Megan takes us on a journey, in plain, simple language, and easy understanding, to find our ancestors.

She fully explains the "tools of the trade" for someone who knows absolutely not one thing about genealogy, other than having a desire to trace their family history. But she does it in such a way that those of us who have been doing just such research for many years, finds it a pleasant recall and entertaining! Never is it boring, stuffy or redundant.

She touches on each of the NBC series participants, without giving so much away that we are let down when we actually watch the appropriate episode. Instead, we find ourselves saying, "I'm so glad she didn't give too much away! What a great show!"

In nine, easy-to-read chapters, Megan takes us through preparing for the search; using the Internet to assist us in our search; how to utilize the census records; using vital records [birth, marriage and death]; military records; performing research in other countries; and passing on our research through sharing.

If you haven't purchased your copy of "Who Do You Think You Are?" yet, I highly encourage you to get one now. Even if you've been researching for a long time, you're going to find some great vital information that you either didn't know about, or you have forgotten about! And if you are new to the "genie" bug, then I can't think of a better book to help you get started!
10 of 10 people found the following review helpful
Who Do You Think You Are? May 5 2012
By LeRoy W Bloom - Published on Amazon.com
Format: Paperback Verified Purchase
I have been researching and working on a family history book for the past two years. It is too bad I didn't know about this book sooner.

I purchased this book a few weeks ago and have gone through it and find, because I have been at my research so long, it wasn't much help to me. If you are a new comer to genealogy then I would highly recommend it. All of the sources are there and the author does a good job of explaining how to use them. I was pleasantly surprised that the author did not just use her book as a shill for Ancestry.com. It appears that she is either a permanent, or sometime employee of the company, and the book cover also notes that the book is a companion for the TV series of the same name. The TV program is an offshoot of the website. I have never watched the program since it seems they only deal with celebraties and not just ordinary people like me.

Although I have not found much use for the book at the moment, I intend to hang on to it since I think it would be foolish to overlook some potential source that I haven't thought of in a while.

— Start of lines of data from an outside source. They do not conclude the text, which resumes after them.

{"formula": "AuTa4", "case": "(001)-oriented film, roughly 11 Å in thickness, a {110} face of the cubic parent, outermost tantalum substituted with molybdenum", "xc": "mBEEF", "electronic DOS in a window of about ±0.2 eV centered on the Fermi energy [states/eV per atom]": 0.808}
{"formula": "GaHf2N (10-10) surface", "sg": "P63/mmc, hexagonal", "case": "5.5 Å thick", "xc": "rev-vdW-DF2", "electronic DOS in a window of about ±0.2 eV centered on the Fermi energy [states/eV per atom]": 0.436}
{"formula": "Ir2Ti3W", "case": "(110)-oriented film, ~9 Å slab cut parallel to the {110} planes of the cubic parent structure", "xc": "r2SCAN meta-GGA", "electronic DOS in a window of about ±0.2 eV centered on the Fermi energy [states/eV per atom]": 0.792}
{"formula": "NSc3Si", "case": "(100)-oriented film, roughly 9 angstroms thick, using the ordered phase's crystallographic axes, outermost scandium atoms replaced by gallium", "xc": "optB88-vdW", "electronic DOS in a window of about ±0.2 eV centered on the Fermi energy [states/eV per atom]": 0.552}
{"formula": "GdPdSb", "case": "(10-10)-oriented film, about 8 Å thick, with platinum in place of the outermost palladium", "xc": "PBEsol+U+SOC", "electronic DOS in a window of about ±0.2 eV centered on the Fermi energy [states/eV per atom]": 0.402, "largest atomic spin magnetic moment [μB]": 6.947, "largest orbital moment magnitude on any atom [μB]": 0.024}
{"formula": "YScAsTe", "sg": "R3m", "case": "(11-20) surface, 4.0 Å film", "xc": "r2SCAN+D3(BJ)-ATM", "electronic DOS in a window of about ±0.2 eV centered on the Fermi energy [states/eV per atom]": 0.693}
{"formula": "MgCoGe", "sg": "P4/nmm", "case": "(100) surface, 13.4 Å film", "xc": "r2SCAN+rVV10", "electronic DOS in a window of about ±0.2 eV centered on the Fermi energy [states/eV per atom]": 0.720}
{"formula": "Al2MoRu3 (110) surface", "sg": "P4/mmm, tetragonal", "case": "8.4 Å thick", "xc": "vdW-DF3-opt2", "electronic DOS in a window of about ±0.2 eV centered on the Fermi energy [states/eV per atom]": 0.682}
{"formula": "Nb2Si2V (101) surface", "sg": "P4/mbm, tetragonal", "case": "12.4 Å thick", "xc": "r2SCAN+SOC", "electronic DOS in a window of about ±0.2 eV centered on the Fermi energy [states/eV per atom]": 0.625}
{"formula": "Au2Nb", "sg": "P6/mmm, hexagonal", "xc": "HLE17", "electronic DOS in a window of about ±0.2 eV centered on the Fermi energy [states/eV per atom]": 0.351, "average Fermi velocity [10⁵ m/s]": 5.315}
{"formula": "AlAu6Pd2 (100) surface", "sg": "C2/m, monoclinic", "case": "21.1 Å thick", "xc": "DFT (PBEsol)", "electronic DOS in a window of about ±0.2 eV centered on the Fermi energy [states/eV per atom]": 0.316}
{"formula": "InLaMgSr (110) surface", "sg": "F-43m, cubic", "case": "8.4 Å thick", "xc": "HSE06 hybrid DFT", "electronic DOS in a window of about ±0.2 eV centered on the Fermi energy [states/eV per atom]": 0.643}
{"formula": "Au4CaSc", "case": "(110)-oriented film, about 10 Å thick, with palladium in place of the outermost gold", "xc": "HSE06 hybrid DFT", "remark": "doubtful", "electronic DOS in a window of about ±0.2 eV centered on the Fermi energy [states/eV per atom]": 0.361}
{"formula": "Ge2Nb3 (100) surface", "sg": "P4/mbm, tetragonal", "case": "13.6 Å thick", "xc": "mBEEF", "electronic DOS in a window of about ±0.2 eV centered on the Fermi energy [states/eV per atom]": 0.572}
{"formula": "Co4FeNi4 (001) surface", "sg": "I4/mmm, tetragonal", "case": "5.2 Å thick", "xc": "r2SCAN+rVV10", "electronic DOS in a window of about ±0.2 eV centered on the Fermi energy [states/eV per atom]": 0.989, "degree of spin polarisation around EF [%]": -74.48, "largest atomic spin magnetic moment [μB]": 3.295}
{"formula": "AgW7 (010) surface", "sg": "Cmmm, orthorhombic", "case": "4.4 Å thick", "xc": "DFT (PBEsol)", "electronic DOS in a window of about ±0.2 eV centered on the Fermi energy [states/eV per atom]": 0.868}
{"formula": "Zn2Al3", "sg": "P-3m1", "xc": "DFT-LDA", "electronic DOS in a window of about ±0.2 eV centered on the Fermi energy [states/eV per atom]": 0.371}
{"formula": "CoFe4 (0001) surface", "sg": "P-3m1, trigonal", "case": "19.2 Å thick", "xc": "DFT (PBEsol)", "electronic DOS in a window of about ±0.2 eV centered on the Fermi energy [states/eV per atom]": 1.456}
{"formula": "MoPd2 (001) surface", "sg": "Cmcm, orthorhombic", "case": "11.1 Å thick", "xc": "r2SCAN meta-GGA", "electronic DOS in a window of about ±0.2 eV centered on the Fermi energy [states/eV per atom]": 0.774}
{"formula": "CaPtAl", "sg": "P-62m", "xc": "DFT (PBEsol)", "electronic DOS in a window of about ±0.2 eV centered on the Fermi energy [states/eV per atom]": 0.472, "Voigt–Reuss–Hill shear modulus [GPa]": 33.63, "VRH-averaged elastic modulus E [GPa]": 90.10, "C11 [GPa]": 124.6, "C12 [GPa]": 76.15, "C13 [GPa]": 74.60}
{"formula": "Ni2W (110) surface", "sg": "Immm, orthorhombic", "case": "4.2 Å thick", "xc": "WC", "electronic DOS in a window of about ±0.2 eV centered on the Fermi energy [states/eV per atom]": 1.004}
{"formula": "TiW3", "sg": "Fm-3m", "case": "(110) surface, 6.7 Å film", "xc": "DFT (PBEsol)", "electronic DOS in a window of about ±0.2 eV centered on the Fermi energy [states/eV per atom]": 0.999}
{"formula": "CuPY", "case": "(11-20)-oriented film, roughly 8 angstroms thick, using the ordered phase's crystallographic axes, outermost copper atoms replaced by cobalt", "xc": "HSE06 hybrid DFT", "electronic DOS in a window of about ±0.2 eV centered on the Fermi energy [states/eV per atom]": 0.238, "degree of spin polarisation around EF [%]": -31.53, "largest atomic spin magnetic moment [μB]": 1.694}
{"formula": "Mg2RhZr (110) surface", "sg": "P4mm, tetragonal", "case": "4.6 Å thick", "xc": "rMS-RPBEl", "electronic DOS in a window of about ±0.2 eV centered on the Fermi energy [states/eV per atom]": 0.771}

As I stated earlier; if anyone has been at this type of research for any lenght of time, then they probably are well acquainted with all the sources described. On the other hand if someone is just starting out, then this book would be very helpful.
11 of 12 people found the following review helpful
Newbies to Oldies--It's a Winner! April 2 2010
By Rez Praiser - Published on Amazon.com
Format: Hardcover
Whether you're not sure how to spell the word "genealogy," know what a pedigree chart is, or you're a long-time pencil to computer genealogist, this book is for you. Meagan's writing is clear,up-to-date, and enlightening for both beginners and experienced searchers. I read it cover to cover, only stopping a couple of time to pull up my laptop and check out a couple of suggested on-line sites. In my opinion, this makes a good present for all ages from middle-schoolers up.